Her plays, even though internationally acclaimed, maintain a certain Greek identifying feature to their core

Natassa Sideri

The persistent power of tradition

Text: Dimitra Kehagia
Natassa Sideri

“It is a wonderful feeling to earn an award for something you wrote. Even the fact that you are given an object that you can hold in your hands gives a tangible touch to a procedure otherwise cruelly immaterial.”

Playwright, writer, novelist and translator Natassa Sideri has an out-of-the-box take on the notion of awards, following the prize she won at this year’s contest of contemporary Greek theater writing held by Germany’s Regensburg Theater, in collaboration with the National Theater of Northern Greece, for her play, Desmotis.

“Carpenters work with wood, painters have a canvas, but writers are always empty-handed. On top of this, the issues of visibility and networking are always present. However, especially in theater, awards should be considered nothing more than a first step that will serve as a springboard for the play’s journey towards the stage. This is the only way for the play to be tested and for the playwright to evolve, to improve or at least write again,” she points out. She goes on to add that the decision to provide incentives to theater groups for the staging of the plays that have won state awards is to the right direction. On the other hand, provisions should be made for the staging of the awarded plays at the state-run theater scenes.

Natassa Sideri is an awards’ veteran, as her debut play On the Bridge ranked first at the contest hosted by the British group Origins, in 2013, before making a tour all over England, in various theater stages. Her sophomore play, Τhe Island of Immortality, was no less traveled, topping the theater play contest held by the Ronald Duncan Literary Foundation before reaching the UK stage, in September 2014, directed by The Certainty of Chance Theater Company.

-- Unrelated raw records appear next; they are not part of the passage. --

Estimates, from a fitted model

For each compound: ML-estimated Debye temperature [K]; ML-estimated bulk modulus B [GPa]; ML-estimated formation enthalpy [eV/at.]; ML-estimated thermal expansion coefficient [10⁻⁶/K]
GeBi₄S₇ | 205 42 -0.34 14.2
Mo₈C₇ | 735 340 -0.20 5.6
Ir2Pd15Sb15 | 226 120 -0.50 13.2
Zn₁₃Tb | 352 90 -0.21 19.8
Ba₂RbS₃ | 207 35 -2.01 17.1
Ni₁.₀₈Si₀.₉₇Ge₀.₀₃ | 487 160 -0.44 12.1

In June 2015, her one-act play, Battle of the Titans, received praise within the framework of the National Theater’s Writing Studio, and was presented on the stand of the “Nikos Kourkoulos” Stage, while in 2019 she was bestowed with the Debut Prose Writer Award of Anagnostis (Reader) magazine, for her collection of short stories, Dominant Naughty Thoughts.

The secret of her success, according to her, lies in the lack of hesitation when feeling the need to cut lines from the text. The political turmoil in the summer of 2015 – Greece’s public debt, the negotiations, the ambiance of uncertainty, the naughty debtors and the kind-hearted creditors or vice-versa, depending on the country, the newspaper, the worldview – served as a jumping-off point for her work Desmotis, focusing on the notion of debt in the wake of the diplomatic duel between the governments of Greece and Germany, she goes on to say.

One of the main sources of inspiration for Desmotis was a conversation she had with visual artist Alexandros Kaklamanos, through which she conceived a figure bearing a resemblance to Da Vinci’s Vitruvian Man, Jesus, and Prometheus Bound. It was at that point that she first visualized the image of Nifos. Later on, when she started to write, she added new elements such as self-sacrifice, as a means of resistance towards an authoritarian power, the sealed secret that needs to be kept at all costs, as well as other features directly alluding to Aeschylus’ tragedy.

Desmotis will celebrate its world premiere in June 2022, at Regensburg Theater. “It is common knowledge that no theater play ends in its last page. An opening, besides a new start, is also a closure. Given that I had completed the play in 2015, one can easily assume that it’s a long-awaited closure for me.”

Natassa Sideri takes delight in watching her text evolve on stage, while taking a close look at the rehearsal process, without ever interfering. “On the contrary, I seize the chance of totally dismissing the illusion of control,” she explains. Moreover, she is fond of the actors’ questions, often revealing the errors and the misfires of a text. “This is the very essence of “workshopping”, the first on-stage test drive carried out in the presence of the writer, a widely common habit in the countries featuring a solid contemporary theater production.”

Her plays, even though internationally acclaimed, maintain a certain Greek identifying feature to their core. “With no intention of misleading us to any suspicious metaphysical paths, certain things, such as drawing inspiration from your native tradition, is not really a matter of choice. You may choose to get past it, to move towards other thematic directions, to spice it up a little by enriching it with foreign ingredients, but it seems impossible for me to simply override it. Even unwillingly, tradition will find a way to claim you.”